I found myself navigating the line (and what a line it was) time and time again to dig into Michigan’s American Spoon + The Brinery’s ramp kimchi collaboration (because in some amazing parts of this country, ramps grow like weeds in the forest, just waiting to be pickled) to Vermont Creamery’s trio of Bonne Bouche, Coupole and Cremont cheeses. This reporter’s favorite winner, which I tried at the Good Food Awards Marketplace a few days later, were the garlic and olive oil anchovies from Sausalito’s FISH.—briny, succulent bites that blew my mind even at 9:30 in the morning with a mouth full of lingering jam and honey flavors.
And this was only a sliver of what was on offer: a whole roast lamb from The Whole Beast sliced and diced and served in gyros; tiny beautiful bites from Shed in Healdsburg that paired the tang of Colorado’s Ozuke’s salted Paonia plums with a thin slice of cured meat; a bar sponsored by San Francisco’s own Rye that cranked out a bevy of citrusy booze drinks which highlighted the fine selection of spirits represented; on and on and on, until this reporter couldn’t cram another morsel of food in his maw.

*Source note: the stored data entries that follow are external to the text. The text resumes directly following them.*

Computed values

[ωB97M(2)//PBE0-D3(BJ)] gas-phase reaction Al(CH3)2I → Al(CH2)I + CH4 (remark: the same calculation in ωB97M-V missed its lab check on main-group barriers): activation enthalpy at 298 K (one step) = 341.3 kJ/mol
[CCSD(T)//PBE0-D3(BJ)] gas-phase reaction ZnCl(OMe) → ZnHCl + HCHO (remark: not checked against measurements): activation enthalpy at 298 K (one step) = 153.7 kJ/mol
[r2SCAN-D4//ωB97X-D3(BJ)] gas-phase reaction RuO4 + Si(OH)(CH3)(OSiH3)2 → RuO3(OSi(CH3)(OSiH3)2)(OH), second reactant: a molecular model of a silanol beside a methyl; surface modeled: a low-k organosilicate (remark: not checked against measurements): activation enthalpy at 298 K (from separated reactants, singlet path) = 95.6 kJ/mol
[PBE0-D3(BJ)//ωB97X-D3(BJ)] protolytic elimination of HF from WOF4 + HI to form WOF3I in the gas phase (remark: the same calculation in ωB97M-V missed its lab check on activation energies): activation enthalpy at 298 K (from separated reactants, singlet path) = 50.5 kJ/mol
[ωB97M-V//ωB97X-D3(BJ)] gas-phase metathesis Ni(C3H5)(C5H5) + SiH2Cl2 → NiH(C5H5) + SiHCl2CH2CHCH2 (remark: not checked against measurements; part of the path wasn't followed, so the barrier may be higher): activation enthalpy at 298 K (from separated reactants, singlet path) = 75.6 kJ/mol
[ωB97M-V//ωB97X-D3(BJ)] the gas-phase reaction Si(CH3)3(N(CH3)2) + Si(OOH)(OSiH3)3 → Si(CH3)3(OOSi(OSiH3)3) + HN(CH3)2, second reactant: a molecular model of a hydroperoxide; surface modeled: silica (remark: not checked against measurements; part of the path wasn't followed, so the barrier may be higher): activation enthalpy at 298 K (from separated reactants, singlet path) = -9.2 kJ/mol
[r2SCAN-D4//PBE0-D3(BJ)] gas-phase reaction HfI4 + NH3 → HfI3(NH2) + HI (remark: not checked against measurements; the saddle lies below the separated products; the barrier from the reactants' complex may be much higher): activation enthalpy at 298 K (one step, from separated reactants) = 53.7 kJ/mol
[PW6B95-D3(BJ)//ωB97X-D3(BJ)] formation of RuH(CH3O)(tmm)(CO)2 from Ru(tmm)(CO)2 and CH3OH via gas-phase oxidative addition, tmm: trimethylenemethane (remark: the same calculation in ωB97M-V missed its lab check on activation energies): activation enthalpy at 298 K (from separated reactants, singlet path) = 99.9 kJ/mol
[ωB97M-V//PBE0-D3(BJ)] the gas-phase reaction MoF6 + SiH4 → MoHF5 + SiH3F (remark: not checked against measurements): activation enthalpy at 298 K (one step, from separated reactants) = 92.3 kJ/mol, Gibbs energy of activation at 298 K and 1 bar (one step, from separated reactants) = 132 kJ/mol, Gibbs energy of activation at 500 K and 1 bar (one step, from separated reactants) = 160 kJ/mol, Gibbs energy of activation at 700 K and 1 bar (one step, from separated reactants) = 188 kJ/mol
[ωB97M-V//PBE0-D3(BJ)] gas-phase reaction cyclo[CH2CHCHCH2CHCHCHCH] → cyclo[CHCHCHCHCHCHCHCH] + H2 (remark: this method missed its lab check on main-group barriers): activation enthalpy at 298 K (one step) = 304.9 kJ/mol
[CCSD(T)//ωB97M-V] the gas-phase reaction Ag(OEt) → Ag(OH) + C2H4 (remark: not checked against measurements): activation enthalpy at 298 K (one step) = 197.2 kJ/mol
[PBE0-D3(BJ)] gas-phase reaction Ga(NMe2)3 + H2S → Ga(NMe2)2(SH) + HNMe2 (remark: not checked against measurements; the reactants first form a complex; the barrier from the reactants' complex may be much higher): activation enthalpy at 298 K (one step, from separated reactants) = -16.1 kJ/mol, activation entropy at 298 K and 1 bar (one step, from separated reactants) = -154 J/(mol K)
[ωB97M-V//PBE0-D3(BJ)] gas-phase reaction PH2(vinyl) → PH3 + C2H2 (remark: not checked against measurements): activation enthalpy at 298 K (one step) = 324.3 kJ/mol, Gibbs energy of activation at 298 K and 1 bar (one step) = 326 kJ/mol, Gibbs energy of activation at 500 K and 1 bar (one step) = 326 kJ/mol, Gibbs energy of activation at 700 K and 1 bar (one step) = 327 kJ/mol
[ωB97M(2)//PBE0-D3(BJ)] gas-phase reaction Si(OMe)4 + NH3 → Si(NH2)(OMe)3 + MeOH (remark: not checked against measurements; the barrier from the reactants' complex may be much higher): activation enthalpy at 298 K (one step, from separated reactants) = 120.0 kJ/mol
[PW6B95-D3(BJ)//ωB97X-D3(BJ)] gas-phase conversion of Sn(CH3)4 to Sn(SiH3)(CH3)3 via silylation by SiH4 with release of CH4 (remark: not checked against measurements): activation enthalpy at 298 K (from separated reactants, singlet path) = 261.7 kJ/mol
[ωB97M-V//PBE0-D3(BJ)] gas-phase reaction TaCl5 + H2O → TaCl4(OH) + HCl (remark: not checked against measurements; the barrier from the reactants' complex may be much higher): activation enthalpy at 298 K (one step, from separated reactants) = 5.1 kJ/mol, Gibbs energy of activation at 298 K and 1 bar (one step, from separated reactants) = 47 kJ/mol, Gibbs energy of activation at 500 K and 1 bar (one step, from separated reactants) = 75 kJ/mol, Gibbs energy of activation at 700 K and 1 bar (one step, from separated reactants) = 103 kJ/mol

Computed values

Formula & Symmetry & System & Method & Remark & Result \\
\hline
ZnBe$_3$Te$_4$ & P-43m, #215 & small electron polaron & r2SCAN meta-GGA & no self-trapped carrier was found & trapping energy 0.00 eV \\
(001)-oriented SrCu$_3$O$_4$ surface & P4/mmm, #123 & a half layer of Sr termination above Cu$_3$O$_4$ & r2SCAN meta-GGA & - & azimuthally averaged tensile surface stress -0.2 N/m \\
wurtzite ZnO & P63mc & Li on Zn's site & HSE06 hybrid DFT & a level of Li_Zn(0) may be missing; Li_Zn probably holds its hole too weakly here & net spin magnetic moment m$_s$ at defect charge 0 1 μ_B \\
(101)-oriented FeB-type ThSi surface & - & a half layer of Th termination above Th and, on the other side, a half layer of Th termination above Th and Si & r2SCAN meta-GGA & - & average surface energy 1.47 J m-2; directionally averaged mean tensile surface stress f 1.9 N/m \\
SrAl & P6$_3$/mmc, #194 & - & r²SCAN+rVV10 & - & exfoliation energy per unit area 44.1 meV/Å²; energy cost per atom of exfoliating a layer 193 meV per atom; monolayer density of states at the Fermi level 0.73 per eV per atom; monolayer work function 2.74 eV; layer thickness between outermost atomic planes 4.40 Å \\
EuHg & Pm-3m & (100) surface, ending in half a plane of Hg over Eu & r2SCAN meta-GGA & - & work function 3.53 eV \\
Zn4TeSe3 & P-43m & Te on Zn's site & r²SCAN+rVV10 with HSE06 band edges & - & luminescence band width at 300 K for capture of an electron by the defect with charge +1 0.37 eV \\
La$_3$GaO$_6$ & Cmc2$_1$, #36 & Cr$_{\mathrm{Ga}}$ defect & HSE06 hybrid DFT & - & acceptor ionization energy (-/0) 3.93 eV; (-/0) CTL below the CBM 1.55 eV; (2-/-) CTL above the VBM 4.62 eV; (2-/-) CTL below the CBM 0.86 eV \\
Cr$_2$NiB$_2$ & Immm, #71 & neutral V$_{\mathrm{B}}$ defect, B-rich growth conditions & r2SCAN meta-GGA & - & formation energy E$_f$ 2.01 eV \\
SrNiGe2 & Cmcm & (001) surface, ending in SrNiGe2 over SrNiGe2 & r2SCAN meta-GGA & - & azimuthally averaged tensile surface stress 2.2 N/m \\
(100)-oriented FeCo$_3$Al$_2$ surface & P4/mmm, #123 & a half layer of Co termination above FeAl$_2$ & r2SCAN meta-GGA & - & azimuthally averaged tensile surface stress 1.9 N/m \\
zinc-blende GaAs & F-43m, #216 & nearest-neighbor Si$_{\mathrm{As}}$–Sn$_{\mathrm{Ga}}$ pair & r2SCAN meta-GGA & - & lowest energy found at a separation of 4.7 Å relative to the nearest-neighbor pair (charge state 0) 0.27 eV \\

And coffee, man-oh-man, there was such a spread of fine coffees from all over the nation. Repeat winners like ReAnimator from Philadelphia and Panther Coffee from Miami were artfully brewed by some of San Francisco’s finest baristas next to newer entrants like Washington’s Kuma Coffee, Illinois’ Metric Coffee and many more examples of the bevy of fine roasters to be found all over America today.
While people ate and drank, they also met for the first time, exchanged ideas and phone numbers, recipes and favorite restaurants, brewing and roasting tips, and in general celebrated the products they’d produced, and will continue producing, through hard work and dedication. The Good Food Awards are, and I’ll say it again, a celebration of just what the good food movement has become. Standing there, amongst all of these producers and the truly special foods they’ve created, you couldn’t help but feel like not only was this a place to bolster the existing community, but to spread the seeds of whatever next step it might take. In the words of Mark Bittman, “bravo, fucking bravo.”